OCI is an antiquated format, not fit for modern security requirements

Posted May 23, 2025 18:41 UTC (Fri) by walters (subscriber, #7396) [Link] (1 responses)

> and then this boi shows up and sends it all tumbling down the drain: PTRACE

Denying that is a key target of LSMs (plus of course commonly seccomp, running as non-root uids and (user) namespacing).

> Security decisions need to be made by more privileged components than the ones being checked.

Yes, although the Linux kernel is all one privilege level; implementing components in userspace we can actually e.g. have the thing parsing signatures and doing crypto actually dropping a lot of other ambient privileges.

> Another example: it's the entire reason TPMs are separate enclaves, with hardware-enforced boundaries. You don't just have a TPM userspace process that pinky swears never to leak your key, because that would not be a sensible design.

That's a huge strawman. I know the point you're trying to make, but TPMs are really quite different than what's being discussed here.

I hope you'd agree that basically what we're talking about is having one bit of the kernel wire up some state to another bit of the kernel; there's no relationship to hardware.

> So deduplication happens at the runtime level.
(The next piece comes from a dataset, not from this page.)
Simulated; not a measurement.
{"material": "amorphous In₈₇W₁₃ oxide", "nominal_atomic_percent": {"In": 32.28, "O": 62.89, "W": 4.82}, "how_its_cells_were_made": "The learned potential PET-MAD-S 1.6 cooled 6 melts of about 99 atoms (starting temperature 3200 to 3600 K) at 70 to 240 K/ps, with its pressure corrected to DFT's, to 45% of their starting temperature, and then to 300 K in a few ps. VASP, in r²SCAN+rVV10 without spin, then relaxed each glass's atoms and volume at 0 K. Springs kept the hot anions from pairing. So fast a quench leaves more disorder than a real glass has, and the composition may really crystallise or unmix.", "cell": "Number 5 of 5. One cell's values scatter about the glass's.", "atoms_in_the_cell": {"In": 32, "O": 63, "W": 5}, "structure": {"method": "A learned potential's quench, last relaxed in r²SCAN+rVV10 by our DFT code.", "cubic_cell_side_angstrom": 11.062, "positions_angstrom": {"In": [[1.36, 7.15, 10.95], [5.74, 10.84, 8.15], [4.27, 5.23, 9.51], [4.74, 8.4, 10.16], [0.79, 3.54, 3.89], [5.69, 2.94, 3.41], [8.38, 8.46, 5.17], [0.92, 1.93, 6.78], [0.22, 7.27, 3.45], [5.3, 0.29, 0.83], [0.19, 10.99, 3.96], [9.33, 5.18, 10.05], [7.5, 7.45, 8.33], [8.04, 10.33, 10.63], [1.17, 3.96, 10.78], [9.03, 7.65, 1.04], [2.63, 9.26, 2.48], [7.98, 2.43, 6.09], [2.19, 5.55, 6.16], [10.02, 1.88, 9.23], [6.64, 2.71, 9.56], [2.86, 1.79, 2.02], [2.85, 1.7, 9.43], [6.43, 5.71, 5.04], [10.59, 7.39, 8.24], [5.88, 8.59, 2.59], [9.29, 10.75, 7.1], [0.49, 10.47, 0.41], [7.94, 0.11, 3.37], [8.87, 5.11, 3.13], [10.08, 5.13, 6.19], [6.45, 5.6, 0.99]], "O": [[4.61, 6.39, 1.76], [3.26, 6.93, 10.11], [3.07, 3.69, 10.16], [9.39, 10.45, 4.95], [0.77, 3.93, 6.14], [2.06, 5.38, 1.15], [9.11, 8.64, 7.23], [1.84, 8.96, 0.6], [0.46, 6.7, 6.46], [10.29, 3.72, 0.31], [9.34, 11.01, 9.17], [3.53, 4.28, 7.41], [7.1, 10.56, 1.51], [6.73, 4.82, 3.02], [9.03, 7.37, 9.9], [2.52, 4.83, 4.18], [8.34, 4.43, 5.25], [6.99, 9.49, 4.06], [10.96, 6.98, 1.42], [4.79, 1.25, 2.64], [7.3, 1.88, 4.21], [5.23, 4.07, 5.22], [8.54, 5.49, 1.0], [9.01, 7.31, 3.49], [2.55, 0.87, 7.53], [9.82, 3.22, 3.07], [5.8, 4.24, 10.66], [1.14, 2.9, 1.87], [1.04, 1.62, 4.71], [9.84, 0.7, 2.53], [7.31, 7.03, 6.27], [10.78, 5.38, 4.08], [2.8, 9.28, 6.48], [8.07, 2.3, 1.08], [3.78, 6.86, 6.3], [3.87, 9.98, 8.84], [4.01, 9.49, 4.04], [2.47, 7.14, 3.15], [1.19, 8.54, 8.77], [4.53, 9.33, 1.11], [0.37, 5.74, 9.76], [4.32, 1.77, 5.74], [9.66, 9.59, 0.64], [5.51, 9.22, 6.57], [4.83, 2.0, 8.44], [0.91, 9.1, 3.85], [4.0, 3.83, 2.4], [5.29, 7.33, 4.29], [3.52, 1.09, 0.18], [6.65, 9.25, 9.35], [1.62, 0.07, 2.23], [0.86, 2.64, 8.95], [7.31, 0.59, 7.06], [9.83, 1.85, 6.97], [6.54, 3.42, 7.33], [0.48, 10.57, 7.05], [8.56, 3.32, 9.34], [9.2, 5.75, 7.96], [6.45, 0.72, 10.12], [10.63, 1.25, 0.15], [1.46, 10.97, 9.63], [5.78, 6.67, 9.25], [6.92, 7.66, 1.06]], "W": [[3.21, 5.54, 2.49], [4.25, 8.5, 5.58], [9.77, 2.29, 1.47], [1.94, 10.07, 8.05], [4.77, 3.05, 6.79]]}}, "density": {"method": "The volume that VASP's r²SCAN+rVV10 gave after the learned potential's quench.", "known_error": "It was 4% from the measured density (root mean square) in 45 oxide glasses and dense films.", "g_per_cm3": 6.87}, "thermal_conductivity": {"method": "Calculated by the harmonic theory of Allen and Feldman, in r²SCAN+rVV10 without spin, by our plane-wave PAW DFT code. That relaxed the cell's atoms again at its volume, to 0.003 eV/Å, and found its force constants by perturbation theory, at 500 eV and Γ. They were interpolated to 4×4×4 wavevectors, with the long-ranged forces of the Born charges. A mode's diffusivity sums its couplings to the others by the heat flux, and we gave that sum's delta function a Gaussian's standard deviation of 0.98 meV, which is four spacings of the lower half of the modes. The modes have Bose–Einstein statistics, and the structure is frozen at every temperature. Anharmonicity, the long free paths of sound waves, any electrons' heat and a film's interfaces are left out.", "known_error": "It usually reads low, and it failed its check on films. For about 55 bulk oxide glasses at room temperature, it gave a median 0.8 of the measured value, and 0.65 to 1.1 for eight in ten. About a quarter of those were measured as diffusivities, which we multiplied by our own heat capacities. For 19 oxide and nitride films the median was 0.8 too, but that range was 0.5 to 1.6, and it predicted the changes between one laboratory's films no better than assuming none. In–Zn and In–Ga–Zn oxides read 0.45 to 0.75, and no oxide of Hf or Zr could be checked. Other temperatures are nearly unchecked, and the cold values can be much lower still, as Si₃N₄'s was at 100 K.", "at_300_k_w_per_m_k": 0.71, "along_x_y_and_z_at_300_k_w_per_m_k": [0.751, 0.717, 0.662], "by_temperature_w_per_m_k": {"100 K": 0.407, "150 K": 0.528, "200 K": 0.612, "250 K": 0.67, "300 K": 0.71, "400 K": 0.759, "500 K": 0.786, "600 K": 0.801}}, "dielectric_response": {"method": "Perturbation theory in r²SCAN+rVV10 by our DFT code, on a shifted 2×2×2 mesh, with the ions' part from the harmonic modes at Γ. One soft mode can dominate that part in a cell.", "known_error": "These weren't themselves checked against measurements. In 356 oxide cells both constants were a median 2% above those of a method in VASP, whose static constant erred by about 25% against measured oxides. That one was 1.6 to 1.8 times too high for five of nine films with much La or Zr, and only 0.4 to 0.6 of the four highest measured constants, those of Nb₂O₅, SrTa₂O₆, LaLuO₃ and a bismuth borate.", "electronic_dielectric_constant": 4.46, "static_dielectric_constant": 19.0, "mean_born_charges_e": {"In": 3.33, "O": -2.17, "W": 6.06}}, "notes_on_the_results": {"remarks": ["1 of the 6 melts showed Bragg peaks at first, and ended amorphous only when cooled again, faster.", "One melt gave no relaxation. The relaxation stalled."]}, "run_times": ["r²SCAN+rVV10 relaxation, perturbation theory with a field and Allen–Feldman sums in our DFT code (100 atoms): 611 s on 16 vCPUs (AMD EPYC)."]}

OCI doesn't have anything like that,

Yeah, I have thought about this more than once. It would make a lot of sense for sure, but would also have ecosystem-splitting effects, though I do think that something like this would actually be doable as a standards change.

That said, it's important to point out that flatpak already supports OCI as a transport and absolutely nothing prevents one from implementing such a thing for docker/podman as a kind of opt-in today either.

OCI is an antiquated format, not fit for modern security requirements

Posted May 29, 2025 0:11 UTC (Thu) by bluca (subscriber, #118303) [Link]

> Denying that is a key target of LSMs (plus of course commonly seccomp, running as non-root uids and (user) namespacing).

Which is all nice and well, until you _need_ to have a component that is allowed to do such actions (eg: it needs to capture live dumps in order to keep a fleet maintainable), and it gets compromised

> Yes, although the Linux kernel is all one privilege level; implementing components in userspace we can actually e.g. have the thing parsing signatures and doing crypto actually dropping a lot of other ambient privileges.

Which is why virtualization-based security levels are being worked on, to split the kernel into multiple privilege levels too.

> I hope you'd agree that basically what we're talking about is having one bit of the kernel wire up some state to another bit of the kernel; there's no relationship to hardware.

Sure, it's an example, the point was to show that it is widely accepted that having hard security boundaries is widely accepted as good and necessary, and that delegating certain tasks to userspace and hoping for the best is not acceptable anymore for certain things, e.g. one wouldn't do that with the handling of a plain-text private key for a production system. The same principle applies to other security policies, in different contexts.